Autoencoders#

Summary#

  • Introduction

  • Stacked autoencoders

  • Variational autoencoders

Introduction#

Autoencoders in a nutshell#

Autoencoders are a type of network that aims to encode an input in a latent space and then decode it back.

Autoencoder principle

Autoencoder architecture#

An autoencoder is composed of an encoding function \(E(x)\) outputting a latent representation \(s\), a decoding function \(D(s)\) computing the reconstructed output \(o\) and a loss function \(\mathcal{L}\) measuring the distance between original and reconstructed data.

Autoencoder architecture

What’s the point?#

An autoencoder learns to copy its inputs to its outputs under some constraints: for example, limiting the dimensionality of the latent space, or adding noise to the inputs.

To do its job, it must find efficient ways of representing the data: for example, learning the most relevant features and dropping the others.

Latent space properties#

The latent space learned by an autoencoder may have interesting properties.

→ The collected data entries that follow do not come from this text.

Simulation summary

formula	symmetry	system	functional	work function [eV]
orthorhombic Ge1 Lu3 S2	Immm, No. 71	(001) slab	DFT (r2SCAN)	2.4
cubic Ga1 Li2 Na1	Fm3̄m, No. 225	(111) slab	DFT (r2SCAN)	2.5
Gd2FeOsB4	P21/m	(101) surface	DFT (r2SCAN)	2.7
orthorhombic B1 Pd2	Pnnm, No. 58	(120) slab	DFT (r2SCAN)	5.0
tetragonal As2 Be1 Si2 Zr2	P4̄m2, No. 115	(111) slab	DFT-PBEsol	4.1
ScTaB4	P6/mmm	(10-12) surface	DFT (r2SCAN)	4.1
trigonal I6 Sb2 Sc6 Te1	P3̄m1, No. 164	(0001) slab	DFT (r2SCAN)	3.8
rhombohedral Be2 C4 Hf3	R3̄m, No. 166	(0001) slab	DFT (r2SCAN)	4.0
rhombohedral Na1 S2 Th1	R3̄m, No. 166	(101̄7) slab	r2SCAN+rVV10	2.6
SrCaIn4Sb2As2	P21/m	(110) surface	r2SCAN+rVV10	3.7
Ta2ZnGa5	P-4m2	(111) surface	DFT (r2SCAN)	4.4
tetragonal Al5 Ga1 Sc2	P4/mmm, No. 123	(113) slab	DFT (r2SCAN)	4.1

When Fe2CoNi in P4/mmm ((001)-plane biaxial strain: +1%) is calculated with MEAM (force field), the V/N is 11.5 A^3/atom.
We ran WC on KNaH2Te2 in Pm (uniaxial strain ε = +2.4% along [010]) and found that its V/N is 26.2 A^3/atom.
When Co9Ag in Amm2 is calculated with EAM (force field), the V/N is 11.8 A^3/atom.
We ran MACE-MPA-0 (machine-learned potential) on MgPbF6 in P4/mmm (P = 3 GPa) and found that its V/N is 17.9 A^3/atom. As measured, MgPbF6 (R-3) at ambient pressure has a volume of 13.88 Å³/atom (diffraction).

{"compound": "Fe₅O₈(100) surface", "space_group": "No. 12", "system": "Fe termination above 2 O", "method": "DFT (r2SCAN)", "local magnetic moment of the topmost Fe atoms [Bohr magnetons]": 3.35}
{"compound": "GdPdSb(101̄0) surface", "space_group": "No. 186", "system": "PdSb termination above 2 Gd", "method": "DFT (r2SCAN)", "local magnetic moment of the topmost Gd atoms [Bohr magnetons]": 7.06}
{"compound": "C₁₂H₈MnN₄S₂(001) surface", "space_group": "No. 15", "system": "S termination above C and H", "method": "r2SCAN+rVV10", "local magnetic moment of the topmost Mn atoms [Bohr magnetons]": 3.89}
{"compound": "orthorhombic perovskite GdGaO₃(001) surface", "system": "O termination above 2 O and Gd", "method": "DFT (r2SCAN)", "local magnetic moment of the topmost Gd atoms [Bohr magnetons]": 6.83}
{"compound": "Tl2Nb6VCl18", "space_group": "R-3", "system": "(01-12) surface, ending in Tl over Cl", "method": "r2SCAN+U", "local magnetic moment of the topmost V atoms [Bohr magnetons]": 2.48}
{"compound": "LaMnCoSi₂(001) surface", "space_group": "No. 119", "system": "half a plane of La termination above Si", "method": "DFT (r2SCAN)", "local magnetic moment of the topmost Mn atoms [Bohr magnetons]": 3.15, "local magnetic moment of the topmost Co atoms [Bohr magnetons]": 1.39}
{"compound": "NaPr₂OsO₆(010) surface", "space_group": "No. 14", "system": "O termination above O", "method": "DFT (r2SCAN)", "remark": "4f moments left out", "local magnetic moment of the topmost Os atoms [Bohr magnetons]": 1.20}
{"compound": "C₁₄H₁₆CuN₆S₂(010) surface", "space_group": "No. 36", "system": "N termination above 2 H", "method": "r2SCAN+rVV10", "local magnetic moment of the topmost Cu atoms [Bohr magnetons]": 0.65}
{"compound": "Co₂B(001) surface", "space_group": "No. 62", "system": "Co termination above B", "method": "DFT (r2SCAN)", "local magnetic moment of the topmost Co atoms [Bohr magnetons]": 1.66}
{"compound": "Cs₂IrCl₆(110) surface", "space_group": "No. 225", "system": "2 Cl termination above Cs₂IrCl₂", "method": "r2SCAN+rVV10", "local magnetic moment of the topmost Ir atoms [Bohr magnetons]": 0.58}
{"compound": "BaVAs2O8", "space_group": "P21/c", "system": "(110) surface, ending in Ba over O", "method": "r2SCAN+U", "local magnetic moment of the topmost V atoms [Bohr magnetons]": 0.69}
{"compound": "Co₂FeAl(111) surface", "space_group": "No. 225", "system": "half a plane of Fe termination above Co", "method": "DFT (r2SCAN)", "local magnetic moment of the topmost Fe atoms [Bohr magnetons]": 3.06, "local magnetic moment of the topmost Co atoms [Bohr magnetons]": 1.68}
{"compound": "CaIr₂O₆(100) surface", "space_group": "No. 62", "system": "2 O termination above O", "method": "DFT (r2SCAN)", "local magnetic moment of the topmost Ir atoms [Bohr magnetons]": 0.01}
{"compound": "CuTi(PO₄)₂(101̄) surface", "space_group": "No. 11", "system": "2 O termination above O", "method": "DFT (r2SCAN)", "local magnetic moment of the topmost Cu atoms [Bohr magnetons]": 0.69}
{"compound": "AgVP₂S₆(110) surface", "space_group": "No. 13", "system": "half a plane of S termination above S, Ag, P, half a plane of S and S", "method": "r2SCAN+rVV10", "local magnetic moment of the topmost V atoms [Bohr magnetons]": 1.70}
{"compound": "PuSbTe(001) surface", "space_group": "No. 129", "system": "Te termination above Pu", "method": "r2SCAN+rVV10", "local magnetic moment of the topmost Pu atoms [Bohr magnetons]": 5.01}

First-principles data

Ru2CdAl3 (Cmmm, No. 65) / HSE / near-Fermi-level density of states (DOS, window half-width ≈ 0.2 eV): 0.255 states/eV per atom
Ce2TeH4 (R-3m) / HSE / magnetization M: 0.29 Bohr magnetons per atom
TaRuP (F-43m, No. 216) / GGA-PBEsol / electron effective mass: 0.29 m0
C2BiO3 (C2/m) / rVV10 / formation energy: -0.97 eV/atom
SrYSi4 (I-4m2, No. 119) / MS-B86bl / near-Fermi-level density of states (DOS, window half-width ≈ 0.2 eV): 0.301 states/eV per atom
TiAu4Al3 (P4/mmm) / HSE / cell volume per atom: 16.3 A^3/atom
TeO3 (Pnnm, No. 58) / optB88-vdW / cell volume per atom: 12.8 A^3/atom [measured: TeO3 (R-3c): volume = 11.27 Å³/atom (diffraction)]
Ge3Si2C (I-4m2, No. 119), external pressure of 2.5 GPa / N12-SX (remark: doubtful) / calculated band-gap energy: 0.31 eV
FeV (Pm-3m), -2% biaxial strain in the (001) plane / LDA / calculated band-gap energy: 0.00 eV
Mg3BN3 (P4/mmm) / PET-OMat-S (machine-learned potential) / compression modulus: 111 GPa
Hf4PtPd (P4/mmm, No. 123), -1.2% uniaxial deformation along [001] / PET-OMAD-S (machine-learned potential) / softest optical mode frequency at q = 0 (negative if unstable): 61.94 1/cm
SiC (Imm2, No. 44), external pressure of 8 GPa / HSE / calculated band-gap energy: 0.98 eV [measured: SiC (2H, P63mc) at ambient pressure: band gap = 3.2 eV]
PdNiGe (P4/nmm, No. 129), under uniaxial strain of +1.5% in the [110] direction, other dimensions fixed / LDA / near-Fermi-level density of states (DOS, window half-width ≈ 0.2 eV): 0.163 states/eV per atom / strain energy: 2.655 meV/atom / uniaxial stress σ (positive in tension): 4.303 GPa
Ba4Tl3InBi4 (Cm, No. 8) / MACE-MPA-0+D3(BJ) (machine-learned potential) / cell volume per atom: 38.6 A^3/atom
Na2SnGeI6 (R3, No. 146) / HISS (remark: doubtful: this method may have relaxed the cell to another structure than the given one; without LO-TO splitting) / ω_max(Γ): 172 1/cm
Nb2GaP (R-3m), on the lattice of Zr2GaP / HSE / near-Fermi-level density of states (DOS, window half-width ≈ 0.2 eV): 0.561 states/eV per atom / mean Fermi velocity ⟨vF⟩: 4.392 10⁵ m/s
First-principles data

Crystal & Case & Functional & Remark & Result \\
\hline
TiCpCl adsorbed on Si-terminated C49-TiSi2(021) (axes a < c < b) & - & rev-vdW-DF2 & the surface itself rearranges & net Bader charge of the adsorbate 0.24 e; adsorption-induced work function change at a coverage of one adsorbate per 1.36 nm² -0.48 eV; highest harmonic vibrational frequency of the adsorbate 3151 cm⁻¹ \\
CH3CH2CHC adsorbed on Al/Ni-terminated NiAl(110) & - & rev-vdW-DF2 & - & net Bader charge of the adsorbate -1.26 e; adsorption-induced work function change at a coverage of one adsorbate per 0.94 nm² -0.47 eV; highest harmonic vibrational frequency of the adsorbate 3012 cm⁻¹ \\
TiCp2Me2 adsorbed on bare Cu(111) & coverage 1.14 per nm², intact & r2SCAN+rVV10 & - & net Bader charge of the adsorbate 0.02 e; work function change upon adsorption -1.53 eV \\
Mo(CH2CHCH2)Cp adsorbed on Mo(111) & - & rev-vdW-DF2 & - & net Bader charge of the adsorbate -0.95 e; adsorption-induced work function change at a coverage of one adsorbate per 1.2 nm² -0.58 eV; highest harmonic vibrational frequency of the adsorbate 3140 cm⁻¹ \\
O3 adsorbed on hydroxylated wurtzite ZnO(0001), with 5.6 bridging OH per nm² & coverage 0.92 per nm², intact & r2SCAN+rVV10 & the gap nearly closes, so it's sensitive to the cell and method; the slab has an unscreened polarization field; a bond of the surface opens & net Bader charge of the adsorbate -0.83 e; shift in the local vacuum level above the surface upon adsorption 0.86 eV; magnitude of the net Hirshfeld spin moment on the adsorbate 0.90 μB \\
Ru(acac)3 adsorbed on bare W(110) & coverage 0.67 per nm², intact & r2SCAN+rVV10 & partly dissociated, with a bond stretched by over 18%; at best metastable, as a reacted form is lower in r2SCAN+rVV10 & net Bader charge of the adsorbate -3.43 e; work function change upon adsorption -1.45 eV; magnitude of the net Hirshfeld spin moment on the adsorbate 0.00 μB \\
atomic H adsorbed on Rh(111) precovered with 2.5 acac per nm² & 1.57 nm² cell, acac: acetylacetonate & rev-vdW-DF2 & - & net Bader charge of the adsorbate -0.16 e; adsorption-induced work function change -0.01 eV; highest harmonic vibrational frequency of the adsorbate 1186 cm⁻¹ \\
SiMe3(NMe2) adsorbed on diamond(100)-(2×1), with one H on each dimer atom & coverage 0.99 per nm², intact & r2SCAN+rVV10 & - & net Bader charge of the adsorbate -0.01 e; shift in the local vacuum level above the surface upon adsorption -0.12 eV \\
CHNC(CH3)NC adsorbed on Ni(111) & - & rev-vdW-DF2 & - & net Bader charge of the adsorbate -0.74 e; adsorption-induced work function change at a coverage of one adsorbate per 0.85 nm² -0.89 eV; highest harmonic vibrational frequency of the adsorbate 3064 cm⁻¹ \\
ring fragment cyclo[C(C(C)(CH$_2$))CHCHC(CO)CHCH] adsorbed on the Ru(10$\bar{1}$1) facet & - & rev-vdW-DF2 & - & net Bader charge of the adsorbate -1.69 e; adsorption-induced work function change at a coverage of one adsorbate per 1.59 nm² -0.60 eV; highest harmonic vibrational frequency of the adsorbate 3075 cm⁻¹ \\
P2 adsorbed on Si-terminated t-WSi$_2$(112) & - & rev-vdW-DF2 & the surface itself rearranges & net Bader charge of the adsorbate -1.30 e; adsorption-induced work function change at a coverage of one adsorbate per 1.24 nm² -0.01 eV; highest harmonic vibrational frequency of the adsorbate 387 cm⁻¹ \\
HF adsorbed on fluorinated α-Al$_2$O$_3$(0001) with 5.1 terminal F and 5.1 bridging F per nm² & coverage 0.73 per nm², intact & r2SCAN+rVV10 & a bond of the surface opens & net Bader charge of the adsorbate -0.04 e; shift in the local vacuum level above the surface upon adsorption -0.56 eV \\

For example, in a latent space of images of faces, there may be a smile vector \(s\), such that if latent point \(z\) is the representation of a certain face, then latent point \(z + s\) is the representation of the same face, smiling. It becomes possible to add a smile to existing images.

Smile vector

Autoencoders applications#

  • Dimensionality reduction

  • Denoising

  • Data generation

  • Anomaly detection

    • Network is trained on normal samples only.

    • Outliers will induce a high reconstruction loss and will be flagged as anomalies.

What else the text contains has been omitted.